If all the lines are the same length, you can get the same effect by swapping the data at the selected position with the last unused PIN. If the PINs were in a list, it would look something like this:
repeat with i from length of pin_list to 1 by -1
set current_item to (random number from 1 to i)
do_stuff(item current of pin_list)
tell pin_list -- exchange item current_item with item i
set temp to item i
set item i to item current_item
set item current_item to temp
end tell
end repeat
Because you're actually working with a file, you would do the swap by reading from and writing to specific offsets in the file. Since the lines are all the same length, you can calculate the offset of line n as (n-1)*length_of_line + 1 instead of scanning for line breaks. Bear in mind that if you expect to consume the entire PIN file in one run, this sort of thing is *not* faster than sucking in the entire file, because you'll actually have to read the entire file twice (in semi-random order, to boot!) for the whole process to
finish. However, if you just want ten new numbers every day, then it's a win.

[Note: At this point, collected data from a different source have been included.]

Relaxed structures: AlSiTe

In AlSiTe, a fraction x of the Te atoms was replaced by Se. Every composition used one cell of 12 atoms with 4 of these sites, and the atoms and the lattice relaxed.

AlSiTe (C2/m), relaxed in r2SCAN+rVV10 (VASP):
{"group": "C2/m", "cell": {"a": 6.915, "b": 3.995, "c": 12.017, "beta": 101.02}, "sites": [["Al", "4i", 0.2456, 0, 0.737], ["Si", "4i", 0.177, 0, 0.531], ["Te", "4i", 0.1155, 0.5, 0.8469]]}

AlSiTe (C2/m), relaxed in rev-vdW-DF2 (VASP):
{"group": "C2/m", "cell": {"a": 6.936, "b": 4.008, "c": 11.975, "beta": 101.1}, "sites": [["Al", "4i", 0.2463, 0, 0.7391], ["Si", "4i", 0.1771, 0, 0.5314], ["Te", "4i", 0.1171, 0.5, 0.8514]]}

AlSiTe (C2/m), relaxed in LDA (SIESTA):
{"group": "C2/m", "cell": {"a": 6.855, "b": 3.961, "c": 11.738, "beta": 101.18}, "sites": [["Al", "4i", 0.2471, 0, 0.7418], ["Si", "4i", 0.1772, 0, 0.5318], ["Te", "4i", 0.1184, 0.5, 0.8559]]}

Al4Si4Te3Se (Pm), relaxed in rev-vdW-DF2 (VASP):
{"group": "Pm", "cell": {"a": 6.852, "b": 3.962, "c": 11.883, "beta": 101.0}, "sites": [["Al", "1a", 0.239, 0, 0.7441], ["Al", "1a", 0.7528, 0, 0.259], ["Al", "1b", 0.2544, 0.5, 0.262], ["Al", "1b", 0.7573, 0.5, 0.7428], ["Se", "1b", 0.1122, 0.5, 0.837], ["Si", "1a", 0.1766, 0, 0.5349], ["Si", "1a", 0.8223, 0, 0.468], ["Si", "1b", 0.3236, 0.5, 0.4715], ["Si", "1b", 0.679, 0.5, 0.5339], ["Te", "1a", 0.38, 0, 0.1456], ["Te", "1a", 0.6188, 0, 0.8556], ["Te", "1b", 0.884, 0.5, 0.1455]]}

Al2Si2TeSe (P2/m), relaxed in rev-vdW-DF2 (VASP):
{"group": "P2/m", "cell": {"a": 6.758, "b": 3.919, "c": 11.823, "beta": 102.27}, "sites": [["Al", "2m", 0.252, 0, 0.7457], ["Al", "2n", 0.2343, 0.5, 0.2566], ["Se", "2n", 0.1265, 0.5, 0.8393], ["Si", "2m", 0.1791, 0, 0.5346], ["Si", "2n", 0.3205, 0.5, 0.4677], ["Te", "2m", 0.3625, 0, 0.1385]]}

Al2Si2TeSe (P2/m), relaxed in LDA (SIESTA):
{"group": "P2/m", "cell": {"a": 6.684, "b": 3.877, "c": 11.618, "beta": 102.39}, "sites": [["Al", "2m", 0.2538, 0, 0.7478], ["Al", "2n", 0.2335, 0.5, 0.254], ["Se", "2n", 0.1287, 0.5, 0.843], ["Si", "2m", 0.1794, 0, 0.5349], ["Si", "2n", 0.3204, 0.5, 0.4671], ["Te", "2m", 0.3606, 0, 0.1346]]}

Al4Si4TeSe3 (Pm), relaxed in rev-vdW-DF2 (VASP):
{"group": "Pm", "cell": {"a": 6.687, "b": 3.868, "c": 11.618, "beta": 101.01}, "sites": [["Al", "1a", 0.2508, 0, 0.7515], ["Al", "1a", 0.7584, 0, 0.2529], ["Al", "1b", 0.243, 0.5, 0.2542], ["Al", "1b", 0.7497, 0.5, 0.7496], ["Se", "1a", 0.6174, 0, 0.8475], ["Se", "1b", 0.1144, 0.5, 0.8472], ["Se", "1b", 0.8849, 0.5, 0.1548], ["Si", "1a", 0.1796, 0, 0.5379], ["Si", "1a", 0.8234, 0, 0.4669], ["Si", "1b", 0.322, 0.5, 0.4679], ["Si", "1b", 0.6789, 0.5, 0.5356], ["Te", "1a", 0.3774, 0, 0.1341]]}

AlSiSe (C2/m), relaxed in r2SCAN+rVV10 (VASP):
{"group": "C2/m", "cell": {"a": 6.582, "b": 3.802, "c": 11.429, "beta": 101.05}, "sites": [["Al", "4i", 0.2493, 0.5, 0.2477], ["Se", "4i", 0.1167, 0.5, 0.8503], ["Si", "4i", 0.1786, 0, 0.5359]]}

AlSiSe (C2/m), relaxed in rev-vdW-DF2 (VASP):
{"group": "C2/m", "cell": {"a": 6.61, "b": 3.819, "c": 11.422, "beta": 101.11}, "sites": [["Al", "4i", 0.2487, 0.5, 0.2463], ["Se", "4i", 0.1181, 0.5, 0.8541], ["Si", "4i", 0.1787, 0, 0.5362]]}

AlSiSe (C2/m), relaxed in LDA (SIESTA):
{"group": "C2/m", "cell": {"a": 6.541, "b": 3.778, "c": 11.219, "beta": 101.15}, "sites": [["Al", "4i", 0.2482, 0.5, 0.2438], ["Se", "4i", 0.1191, 0.5, 0.8584], ["Si", "4i", 0.1789, 0, 0.5368]]}
Relaxed point defects in HfTi2N4 (Cmcm)

Each is one defect in a periodic cell, named by the atoms that it adds and removes. Nearby atoms may have rearranged, and its site needn't be the most stable one. Unless it was free, the lattice is the bulk crystal's, which may come from another functional.

One interstitial As atom (AsHf10N40Ti20), relaxed in r2SCAN with the lattice free:
71
Lattice="7.4437 -4.9095 0 14.8874 0 0 0 0 10.0726" pbc="T T T"
N 7.436 -4.9 0.076
N 10.423 -4.876 0.138
N 13.411 -4.9 0.076
Ti 4.435 -1.292 0.741
Ti 16.411 -1.292 0.741
Ti 7.406 -1.246 0.737
Ti 13.44 -1.246 0.737
Ti 10.423 -1.235 0.786
N 5.94 -2.676 1.202
N 8.928 -2.663 1.228
N 11.918 -2.663 1.228
N 14.906 -2.676 1.202
N 17.867 -2.667 1.201
Hf 10.423 -3.865 2.521
Hf 7.418 -3.762 2.521
Hf 13.428 -3.762 2.521
Hf 16.37 -3.701 2.521
Hf 19.364 -3.701 2.521
N 1.457 -0.443 2.521
N 4.502 -0.443 2.521
N 7.481 -0.401 2.521
N 10.423 -0.399 2.521
N 13.366 -0.401 2.521
N 5.94 -2.676 3.84
N 8.928 -2.663 3.814
N 11.918 -2.663 3.814
N 14.906 -2.676 3.84
N 17.867 -2.667 3.842
Ti 4.435 -1.292 4.302
Ti 16.411 -1.292 4.301
Ti 7.406 -1.246 4.305
Ti 10.423 -1.235 4.256
Ti 13.44 -1.246 4.305
N 10.423 -4.876 4.904
N 7.436 -4.9 4.966
N 13.411 -4.9 4.966
N 8.947 -0.047 5.072
N 11.899 -0.047 5.072
Ti 8.757 -3.61 5.457
Ti 12.09 -3.61 5.457
Ti 17.867 -3.71 5.682
Ti 5.897 -3.617 5.715
Ti 14.949 -3.617 5.715
N 4.487 -2.272 6.222
N 7.439 -2.251 6.214
N 13.408 -2.251 6.214
N 16.359 -2.272 6.222
N 10.423 -2.293 6.263
N 9.024 -4.564 7.557
N 11.823 -4.564 7.557
N 14.823 -4.516 7.557
N 17.867 -4.469 7.557
N 20.911 -4.516 7.557
As 10.423 -3.531 7.557
Hf 2.98 -1.477 7.557
Hf 5.95 -1.236 7.557
Hf 14.896 -1.236 7.557
Hf 8.861 -1.025 7.557
Hf 11.986 -1.025 7.557
N 4.487 -2.272 8.893
N 7.439 -2.251 8.9
N 10.423 -2.293 8.852
N 13.408 -2.251 8.9
N 16.359 -2.272 8.893
Ti 17.867 -3.71 9.432
Ti 5.897 -3.617 9.4
Ti 14.949 -3.617 9.4
Ti 8.757 -3.61 9.658
Ti 12.09 -3.61 9.658
N 8.947 -0.047 10.043
N 11.899 -0.047 10.043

If the lines are all different lengths, then it's harder. If you don't mind destroying the PIN file (you could make a copy first), then you could get no repeats by erasing lines as you use them, i.e. replace all the characters with spaces, or something else than can't be in a PIN. That makes it much harder to select a new line, though, since you have to start at a random point and then scan until you find an unerased line, wrapping around to the beginning if necessary. Depending on how empty the file is, that could be very
expensive. A better strategy might be to pad each line of the file out to a known length, and then use the fixed-length technique.
--Chris Nebel
AppleScript Engineering